The slope is very steep here and I make my way somewhat crabwise along the contour, hugging the top edge of the wood, then cautiously begin to descend into its heart. This feels very much like an expedition of discovery, off all the beaten tracks.  I have to pick my way, avoiding contour-hugging tree roots and ducking under grasping branches, sliding in the leaf litter.

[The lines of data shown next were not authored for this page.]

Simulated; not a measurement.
{"formula": "TbDyO2(CN2)", "space_group": "P3m1", "property": "effective masses", "method": {"name": "r²SCAN without spin–orbit coupling or phonons, as the bare bands' conductivity masses, averaged over each edge's carriers at 300 K", "program": "Our DFT code and BoltzTraP2 26.3.1", "known_error": "We have no test with 4f electrons in the core, and in our tests against HSE06 with spin–orbit coupling, r²SCAN's mean masses were 8% off for the electrons of 12 semiconductors and 13% off for the holes of nine, which were mostly too light."}, "notes": ["A carrier's mass is the harmonic mean over directions.", "The distance to the next band is the least at one k-point, among the states within 0.1 eV of the edge.", "Real 4f levels, which are left out, can lie within the gap, and then take the place of a band edge.", "The remaining notes are on the crystal's structure and ground state.", "Tb and Dy are calculated as trivalent, with their 4f electrons held in the core, so those moments and levels are left out. Their PAW files are pslibrary's, regenerated with an added f projector that was set by agreement with VASP.", "Tb's filled 4f level can really lie above the anions' bands, and narrow the gap greatly.", "The gap in r²SCAN is usually too narrow, unless a real 4f level lies inside it."], "values": {"electron_mass_mₑ": 0.75, "electron_masses_by_direction_mₑ": {"in the ab plane": 0.62, "along c": 1.3}, "electron_density_of_states_mass_mₑ": 0.76, "effective_density_of_conduction_states_at_300_K_per_cm3": 1.7e+19, "conduction_bottom_at": "Γ", "distance_to_the_next_conduction_band_eV": 1.17, "hole_mass_mₑ": 2.9, "hole_masses_by_direction_mₑ": {"in the ab plane": 2.8, "along c": 3.2}, "hole_density_of_states_mass_mₑ": 7.6, "effective_density_of_valence_states_at_300_K_per_cm3": 5.3e+20, "valence_top_at": "Γ", "distance_to_the_next_valence_band_eV": 0.0}, "structure": {"cell": {"a": 3.72, "c": 8.167}, "sites": [["Tb", "1a", 0, 0, 0], ["Dy", "1b", "1/3", "2/3", 0.3547], ["C", "1c", "2/3", "1/3", 0.6767], ["O", "1a", 0, 0, 0.2813], ["O", "1b", "1/3", "2/3", 0.076], ["N", "1c", "2/3", "1/3", 0.5265], ["N", "1c", "2/3", "1/3", 0.827]], "relaxed_in": "r²SCAN", "starting_structure": "a calculated one from the Open Quantum Materials Database"}, "ground_state": {"method": "r²SCAN", "program": "our DFT code", "energy_above_hull_meV_per_atom": 0, "magnetic_order_without_4f_moments": "none"}, "run_times": {"this_property": ["Our DFT code, r²SCAN single point with band energies, 6 runs (7 atoms, 108 k-points): from 4 s (bands at 1 k-point) to 10 s (bands at 320 k-points) on 4 vCPUs (AMD EPYC), summing to 45 s.", "BoltzTraP2, band interpolation and Boltzmann transport (7 atoms, 3 bands, 566 irreducible k-points): 12 s on 4 vCPUs (AMD EPYC).", "Together these used 3.8 vCPU-minutes."]}}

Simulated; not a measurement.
{"formula": "AgFeCl5", "space_group": "C2/c", "property": "band gap", "method": {"name": "HSE06, without phonons or spin–orbit coupling", "program": "dft", "known_error": "In our tests on 44 magnetic insulators of 3d metals, HSE06 missed the measured gap, mostly an edge of absorption, by 0.7 eV on average, and was usually too wide."}, "notes": ["Whether the gap is direct is judged in the zone of the magnetic cell, which is twice as large as the crystal's primitive cell and folds its bands.", "HSE06 can hold up moments and open a false gap in a compound that is really a metal, as many with one d electron or a mixed valence are.", "The remaining notes are on the crystal's structure and ground state.", "r²SCAN+U+rVV10 can choose the wrong magnetic order, or give one to a crystal that really has none."], "caution": "The crystal's structure or ground state is in some doubt; see the notes after the results.", "structure": {"cell": {"a": 9.305, "b": 9.638, "c": 9.409, "beta": 119.38}, "sites": [["Ag", "4a", 0, 0, 0], ["Fe", "4e", 0, 0.4175, 0.25], ["Cl", "4e", 0, 0.9345, 0.25], ["Cl", "8f", 0.0317, 0.2956, 0.458], ["Cl", "8f", 0.2082, 0.4284, 0.8437]], "relaxed_in": "r²SCAN+U+rVV10 (U = 2.5 eV on Fe)", "starting_structure": "a calculated one from the Alexandria database"}, "values": {"band_gap_eV": 0.99, "gap_type": "direct", "least_direct_gap_eV": 0.99, "sizes_of_the_largest_moments_within_atomic_spheres_μB": {"Fe": 3.9, "Ag": 0.32, "Cl": 0.17}}, "ground_state": {"method": "r²SCAN+U+rVV10", "program": "dft", "energy_above_hull_meV_per_atom": 66, "band_gap_eV": 0.14, "magnetic_order": "antiferromagnetic"}, "notes_on_the_results": {"notes": ["The remaining notes are on the crystal's structure and ground state.", "The crystal's relaxation moved far from the starting structure."]}, "run_times": {"this_property": ["HSE06 single point with band energies, 3 runs (28 atoms, 12 k-points, spin-polarised): from 84 s to 2.2 min (both of those: bands at 9 k-points) on 32 vCPUs (Intel Xeon), summing to 5.1 min.", "PBEsol+U single point, 2 runs (28 atoms, 6 k-points, spin-polarised): 22 to 44 s each on 4 vCPUs (Intel Xeon).", "PBEsol+U search for the lowest filling of the orbitals (28 atoms, 6 k-points, spin-polarised, light settings): 52 s on 4 vCPUs (Intel Xeon).", "Together these used 2.9 vCPU-hours."]}}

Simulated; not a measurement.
{"formula": "Rb3Na2LiI6", "space_group": "C2/m", "property": "electric field gradients and quadrupole couplings", "method": {"name": "r²SCAN+rVV10", "program": "dft", "known_error": "In our tests on 74 crystals, 83 quadrupole couplings of various elements lay typically 10% from the measured ones, and within 25% four times in five, though small ones can be far off."}, "notes": ["The gradients are for atoms at rest. Vzz is the tensor's principal value of largest size. A coupling is the size of eQVzz/h, for the isotope's tabulated quadrupole moment Q (Stone, IAEA, INDC(NDS)-0833, 2021). A site's number counts its element's sites in the structure's order.", "Spin–orbit coupling is left out, which can move the gradients at and beside I. In our tests it moved some heavy elements' by next to nothing, and Bi's in Bi₂Se₃ by over half.", "The remaining notes are on the crystal's structure and ground state.", "The gap of a halide in r²SCAN+rVV10 is typically 25 to 35% too narrow, by our tests.", "With spin–orbit coupling a gap in r²SCAN+rVV10 is usually too narrow, so it needn't be nearer the real one than the gap without."], "structure": {"cell": {"a": 21.087, "b": 4.726, "c": 9.74, "beta": 105.74}, "sites": [["Rb", "2a", 0, 0, 0], ["Rb", "4i", 0.3309, 0, 0.6656], ["Na", "4i", 0.3357, 0, 0.1696], ["Li", "2c", 0, 0, 0.5], ["I", "4i", 0.153, 0, 0.5986], ["I", "4i", 0.1752, 0, 0.0634], ["I", "4i", 0.4944, 0, 0.2798]], "relaxed_in": "r²SCAN+rVV10", "starting_structure": "a calculated one from the Alexandria database"}, "values": {"sites": {"Rb1": {"Vzz_1e21_V_per_m2": -2.21, "asymmetry": 0.44, "isotope": "87Rb", "quadrupole_coupling_size_MHz": 7.12, "highest_NQR_line_MHz": 3.67}, "Rb2": {"Vzz_1e21_V_per_m2": -2.54, "asymmetry": 0.23, "isotope": "87Rb", "quadrupole_coupling_size_MHz": 8.2, "highest_NQR_line_MHz": 4.13}, "Na": {"Vzz_1e21_V_per_m2": 0.181, "asymmetry": 0.26, "isotope": "23Na", "quadrupole_coupling_size_MHz": 0.455, "highest_NQR_line_MHz": 0.23}, "Li": {"Vzz_1e21_V_per_m2": 0.019, "asymmetry": 0.2, "isotope": "7Li", "quadrupole_coupling_size_MHz": 0.018, "highest_NQR_line_MHz": 0.009}, "I1": {"Vzz_1e21_V_per_m2": 2.78, "asymmetry": 0.11, "Vzz_axis": "towards a neighbouring Li", "isotope": "127I", "quadrupole_coupling_size_MHz": 46.2, "highest_NQR_line_MHz": 13.8}, "I2": {"Vzz_1e21_V_per_m2": 0.95, "asymmetry": 0.64, "Vzz_axis": "at 59° to its shortest bond (to Na)", "isotope": "127I", "quadrupole_coupling_size_MHz": 15.8, "highest_NQR_line_MHz": 4.44}, "I3": {"Vzz_1e21_V_per_m2": -2.53, "asymmetry": 0.62, "Vzz_axis": "towards a neighbouring Na", "isotope": "127I", "quadrupole_coupling_size_MHz": 42.1, "highest_NQR_line_MHz": 11.9}}}, "ground_state": {"method": "r²SCAN+rVV10", "program": "dft", "energy_above_hull_meV_per_atom": 37, "magnetic_order": "none"}, "notes_on_the_results": {"notes": ["By Löwdin's projections, I1's p orbital along the axis of Vzz holds 1.90 electrons, and the two across it 1.91 each on average; I2's p orbital along the axis of Vzz holds 1.91 electrons, and the two across it 1.91 each on average; I3's p orbital along the axis of Vzz holds 1.91 electrons, and the two across it 1.91 each on average. These counts move charge from anions to cations, so they compare only between sites with like neighbours, and to about 0.03 electron. In our tests an imbalance of under 0.2 electron followed the gradient poorly."]}, "run_times": {"this_property": ["r²SCAN+rVV10 single point with electric field gradients (12 atoms, 96 k-points): 15 s on 16 vCPUs (Intel Xeon).", "r²SCAN+rVV10 single point (12 atoms, 96 k-points): 23 s on 16 vCPUs (Intel Xeon).", "Together these used 10 vCPU-minutes."]}}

There are signs of other inhabitants - squashy grenades of droppings suggest deer; large and industriously excavated holes between tree roots suggest badger or fox or both.  In a perfectly round basin-shaped hollow I find a series of empty snail shells and one live but hibernating snail.  Above me on a beech tree are a pair of nuthatches, which stay in view long enough to be identified but vanish as soon as I produce the camera.  I really think there's something in this theory that as soon as you turn a direct gaze on a bird, even at a distance, it becomes aware of your interest and gets uncomfortable.

Ivy arch
The trees are the biggest source of interest.  They seem to be growing in clumps of different species, including some that I've not seen much of elsewhere in the valley.  Here a clump of multi-stemmed hazels, there a clump of young beech trees, over there a clutch of ash.  In the middle of the wood is a trio of what I'm pretty sure are yews, growing every which way and forming a veritable cats-cradle of branches.  And here's a type of sapling or shrub I remember seeing in Detcombe Wood, whose bark half peels off in thin, translucent wings which glow a fiery orange in the sunshine, almost like stained glass.  Ivy grows everywhere in shaggy masses or in intricate weaves.  One sapling catches my attention - its largest and lowest branch has broken off, but its jacket of woven ivy has not broken but only bent over, creating a perfect arch, with trailing ivy stems brushing the ground, so that the whole thing looks like a woman bending over to wash her hair.

By a tree stump covered in vivid emerald moss I discover a cluster of Jelly-Ear fungus on a fallen branch.  I know that's what is is because it was (satisfyingly) featured as Something to Look Out For in this month's BBC Wildlife magazine.  On the underside of the branch are more of them, a larger one looking quite worryingly like a human ear and two tiny ones looking like cute baby ears.  (Which shows how this project as changed me - two years ago, the idea of finding fungi in any way cute would have seemed bizarre.)  On one of the larger ash trees, I find a colony of another curious fungus which looks a little like a chunk of someone's brain and seems to be pinky-brown when it's new, turning shiny black as it grows older and larger.

Jelly-Ear fungus
I'm doing my usual thing of looking for the detail, getting caught up in the intricacies of fungi and deer poo.  Let's pull back for a moment, to the wider scale.  This is not only a wood, it's also an edge - from here, through the network of trees, I can also just see the other side of the valley, a distant, parallel skyline of woods and fields, and catch glimpses of the village of Slad.  All this won't be visible later in the year, of course, when the trees are in leaf.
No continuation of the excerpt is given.